WHAT YOU SHOULD DO: According to the provided passage on Wilson and the Duck team, how many penalty minutes did Wilson compile in seven NHL seasons?

PROVIDED PASSAGE:
Ferreira said he wasn’t concerned.

“The decision came down to I thought Ron was the most knowledgeable and most prepared to run and expansion franchise on the West Coast,” he said. “Running a team on the West Coast is totally different as far as training and travel. He’s done a lot of this with Vancouver.”

Said Lamoriello: “I don’t worry at all about the question of inexperience. With his father being a coach, he had the benefit of his observations and experience since he was 7, 8, 9 years old, more than most people do in a lifetime.”

Wilson promised a Duck team that will be aggressive but eventually emphasize skill--especially with No. 4 overall draft pick Paul Kariya expected to join the team late next season or in the second year. Wilson was no fighter, compiling only 68 penalty minutes in seven NHL seasons. Even his two teen-age daughters make fun of him for talking to the goaltender instead of participating in fights.

“I’m not particularly in favor of fighting for fighting’s sake, but if a team is getting carried away, you have to have people to respond,” Wilson said. “Not a soul in our division or the league is going to touch Paul Kariya. We’ll get that taken care of right from the get-go.”

DATA EXTRACT:
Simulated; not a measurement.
{"formula": "HfNi4Ir", "space_group": "F-43m", "property": "magnetic moments under pressure", "method": {"name": "r²SCAN, from cells of slightly less and more volume with the shape and atoms relaxed, at 0 K", "program": "dft", "known_error": "In our tests of r²SCAN on three strongly magnetic metals, the net moment's fall with pressure was within 12% of the measured one in two of them, but three times too small in YFe₂, and in 29 crystals whose d ln m/d ln V was 1 or more, another meta-GGA found no magnetic order in half, and typically differed by a factor of two in the rest."}, "notes": ["The values leave out spin–orbit coupling."], "caution": "The crystal's structure or ground state is in some doubt; see the notes after the results.", "structure": {"cell": {"a": 6.681}, "sites": [["Hf", "4a", 0, 0, 0], ["Ni", "16e", 0.6235, 0.6235, 0.6235], ["Ir", "4c", 0.25, 0.25, 0.25]], "relaxed_in": "r²SCAN", "starting_structure": "a calculated one from the Alexandria database"}, "values": {"log_moment_slope_with_log_volume": 1.58, "hydrostatic_bulk_modulus_GPa": 235}, "ground_state": {"method": "r²SCAN", "program": "dft", "energy_above_hull_meV_per_atom": 1, "magnetic_order": "ferromagnetic"}, "notes_on_the_results": {"notes": ["With 2% less and more volume (steps of 0.02 in ln V), and the shape and atoms relaxed, in the same magnetic order, the pressure changes by +4.92 and −4.48 GPa, which is a bulk modulus of 235 GPa.", "The integral of the spin density's size, which is 0.42 μB per atom, changes by −3.11% when squeezed and by +3.21% when stretched, so d ln m/d ln V is 1.58. The net moment changes by −0.035 and +0.035 μB per formula unit.", "The remaining notes are on the crystal's structure and ground state.", "DFT often gives a metal weak moments that the real one lacks, so this one's may not be real."]}, "run_times": {"this_property": ["r²SCAN relaxation in a fixed cell, 3 runs (6 atoms, 11×11×11 k-mesh, spin-polarised, 3 steps): 14 to 15 s each on 16 vCPUs (AMD EPYC), summing to 43 s."]}}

RESULT FOR THIS EXERCISE: Only 68 penalty minutes.